CG: Right, the economics of the country can be seen every day. I can go to the mall or I can go to the supermarket and see how politics has affected my whole world. The idea of “Cult of Personality,” which was written in the late ‘80s, you could say it was about Reagan. You could also say it was about somebody like…Al Sharpton. You could say it was…the classic examples that are in the song are Malcolm X and FDR and John F. Kennedy; all have those sort of things. Those things affected all of us. We live in a modern world because certain aspects of the past and certain people, whether they be enigmatic or dynamic personalities, shape the world that we live in. So, why shouldn’t we talk about those things?

JPG: It’s great, not only significant, to cover Marvin Gaye’s “Inner City Blues” on the album as well as the idea of a discussion of gun culture rather than just guns.

CG: The thing is what we have decided as a society is that every problem can be solved with a gun. It just depends on the size of the gun. If it’s a big problem, you use a big gun. If it’s a small problem, use a small gun.

And gun can be a metaphor for a lot of things. You could use “the wall” as a metaphor for a gun. That’s what they’re really talking about. It’s like, “We’d rather not see you.” But, what if in fact every one of your problems disappeared, who would you have to deal with then? Would you be happier then? I doubt it. You’d have something else to complain about. You’d have to find another gun.

JPG: Someone else to blame for whatever is making you unhappy.

CG: Exactly. Rather than dealing with yourself. It’s an existential idea that you’re making excuses for your own problems.

JPG: I’ve seen you play with Living Colour as well as Galactic. First off, how was that experience because it was a different type of audience than a Living Colour audience? Was that a fun time?

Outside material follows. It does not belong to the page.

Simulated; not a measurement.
{"formula": "Li2PdF6", "space_group": "P4_2/mnm", "property": "orbital make-up of the electronic states", "method": {"name": "r²SCAN, with Löwdin's projections of the states", "program": "our DFT code", "known_error": "In our tests on 61 crystals, our DFT code and VASP agreed within 0.05 eV on a centre and 1 point on a share nine times in ten, but another choice of orbitals often changes a share by 10 to 60% of itself, and typically moves a centre by 0.1 eV, or by 0.3 for an early metal's d and 0.7 for a metal's p."}, "notes": ["Our DFT code projects the states on free atoms' orbitals, made orthogonal by Löwdin's method, and our own script averages over energy, so counts and shares are approximate.", "A shell's centre is the mean energy of the middle 80% of its filled states, over all its element's atoms, and its marks are the means around their 10% and 90% points. Its count includes its share of the bonds, so a formally empty shell has one too.", "What a shell has below the lowest energy that is counted, as in the 2s bands of N, O and F, is left out, so its count can be short.", "Energies are from the valence-band top, and states are counted down to −12 eV. A shell may have gaps between its marks, so its centre is a mean and needn't be a level. Weight in a distant band can pull a mark far out, and the centre too.", "The shares of the highest filled and the lowest empty state are means over any states that are degenerate with them. Those within 0.3 eV can differ, since a flatter band nearby can outweigh that state.", "The rest of the states lies in shells that aren't named, such as most elements' outer s, or in no orbital, as between the atoms. Most metals' empty p shells aren't projected on, so their neighbours' counts and shares take in part of that weight.", "The remaining notes are on the crystal's structure and ground state.", "In our tests on compounds of Rh, Ir, Pd, Pt or Au with oxygen or a halogen, the gap in r²SCAN was typically 30 to 50% narrower than HSE06's, which may itself be too wide."], "values": {"filled_shells": {"Pd 4d": {"electrons_per_atom": 7.5, "centre_eV": -3.31, "lower_mark_eV": -5.7, "upper_mark_eV": -0.2}, "F 2p": {"electrons_per_atom": 5.6, "centre_eV": -2.62, "lower_mark_eV": -5.0, "upper_mark_eV": -0.9}}, "shares_within_0.3_eV_of_the_valence_band_top_percent": {"F 2p": 57, "Pd 4d": 41, "the rest": 2}, "shares_within_0.3_eV_of_the_conduction_band_bottom_percent": {"Pd 4d": 51, "F 2p": 45, "the rest": 5}, "shares_of_the_highest_filled_state_percent": {"F 2p": 61, "Pd 4d": 39, "the rest": 1}, "shares_of_the_lowest_empty_state_percent": {"Pd 4d": 53, "F 2p": 41, "the rest": 6}}, "structure": {"cell": {"a": 4.614, "c": 9.011}, "sites": [["Li", "4e", 0, 0, 0.3363], ["Pd", "2a", 0, 0, 0], ["F", "4f", 0.2939, 0.2939, 0], ["F", "8j", 0.3064, 0.3064, 0.3397]], "relaxed_in": "r²SCAN", "starting_structure": "a calculated one from the Materials Project"}, "ground_state": {"method": "r²SCAN", "program": "our DFT code", "energy_above_hull_meV_per_atom": 0, "magnetic_order": "none"}, "run_times": {"this_property": ["Our DFT code, r²SCAN single point with density of states (18 atoms, 108 k-points, 864-point k-mesh for the density of states): 12 s on 16 vCPUs (AMD EPYC)."]}}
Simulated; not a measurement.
{"formula": "Sc3MgCo", "space_group": "P2_1/m", "property": "magnetic ground state among collinear orders", "method": {"name": "r²SCAN", "program": "dft", "known_error": "On metals of V to Ni other than oxides and halides in our tests, it told rightly whether a magnet has a net moment or is an antiferromagnet in 82 of 96, made strong magnets' net moments 14% too large on average, and gave moments to 13 of 22 that have no magnetic order. Its competing phases and elements may have used any of our builds. Put on one zero, their energies agreed within 0.13 meV per atom in nine of ten, but about one magnetic run in fifty ended in another state."}, "notes": ["The moments are spins alone, and a site's is that within a sphere whose radius is about 0.4 of its atom's shortest bond.", "A label such as Sc1 counts that element's sites, in the structure's order.", "The polarisation is averaged over about 0.1 eV.", "Moments that are too large can reverse the polarisation's sign, as they do in iron.", "r²SCAN puts the magnetic metals Cr, Fe and Co too low in energy beside many of their compounds, so one that has been made can seem unstable, most of all where that element is among its competing phases.", "In our tests r²SCAN made most magnetic metals' net moments too large, a few by over half. A weak moment can be several times too large, and even a large one may not be real."], "caution": "Some of these results are doubtful; see the notes after them.", "structure": {"cell": {"a": 8.211, "b": 3.326, "c": 8.83, "beta": 116.51}, "sites": [["Sc", "2e", 0.0207, 0.25, 0.1755], ["Sc", "2e", 0.6405, 0.25, 0.788], ["Sc", "2e", 0.7848, 0.25, 0.459], ["Mg", "2e", 0.3217, 0.25, 0.8869], ["Co", "2e", 0.3842, 0.25, 0.4392]], "relaxed_in": "r²SCAN", "starting_structure": "a calculated one from the Alexandria database"}, "values": {"magnetic_order": "ferromagnetic", "kind_of_order_is_decided_in_this_method": false, "net_moment_μB_per_formula_unit": 1.25, "magnetisation_T": 0.14, "site_moments_μB": {"Sc1": 0.22, "Sc3": -0.15, "Co": 1.17}, "spin_polarisation_at_fermi_level_percent": 37, "list_of_orders": [{"order": "spins opposed in none of the Co–Co pairs at 2.35 Å, all of the Co–Sc1 pairs at 2.90 Å, none of the Sc1–Sc1 pairs at 3.36 Å, none of the Co–Sc1 pairs at 5.93 Å and all of the Sc1–Sc1 pairs at 6.09 Å (0.3 μB on Sc)", "energy_meV_per_magnetic_atom": -3.6}, {"order": "parallel spins on Co (0.3 μB on Sc)", "energy_meV_per_magnetic_atom": 0}, {"order": "parallel spins", "energy_meV_per_magnetic_atom": 2.4}, {"order": "spins opposed in all of the Co–Co pairs at 2.35 Å, none of the Co–Sc1 pairs at 2.90 Å, all of the Sc1–Sc1 pairs at 3.36 Å, all of the Co–Sc1 pairs at 5.93 Å and all of the Sc1–Sc1 pairs at 6.09 Å (0.1 μB on Co)", "energy_meV_per_magnetic_atom": 55}]}, "ground_state": {"method": "r²SCAN", "program": "dft", "energy_above_hull_meV_per_atom": 136}, "notes_on_the_results": {"notes": ["By their coarse meshes of k-points, the list's energies can be several meV off.", "The magnetic order is undecided, since the lowest states are too close to rank with confidence. One of them has opposed spins and no net moment, and the values are for another.", "This is the lowest state found from 12 collinear starts. The list's distances and energies, per Co, are from rougher runs with fewer k-points, on the structure relaxed from parallel spins. With the two compared states relaxed and with the full k-points, the best other state lies 3.3 meV per Co higher. The list leaves out further states, from +3.1 up."]}}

CG: Absolutely. Living Colour actually did prepare me for any and all situations because in as much as most people don’t realize how much we are a part of that jamband experience. It’s funny because you talk to the bands, and you mention Living Colour, it’s like, “Oh yeah, it’s one of the first records I ever bought.” When I was playing with Galactic, Robert Mercurio showed me a picture of him as a kid in his dorm room in college and in the background is a Living Colour poster.

JPG: Coming full circle, I would think that acting prepared you for Living Colour and other musical situations.

CG: It did because all these songs, our writing process comes from perspective. Part of an actor’s job is not only to be as truthful to the character as possible but know his or her perspective.

JPG: On a technical level I would think it aids in the comfortability level of being a front man.

CG: Right. I consider myself an interpreter. I turn whatever musical ideas into words so people can understand it. I’m there like a conduit between the musicians onstage and the people watching the musicians onstage.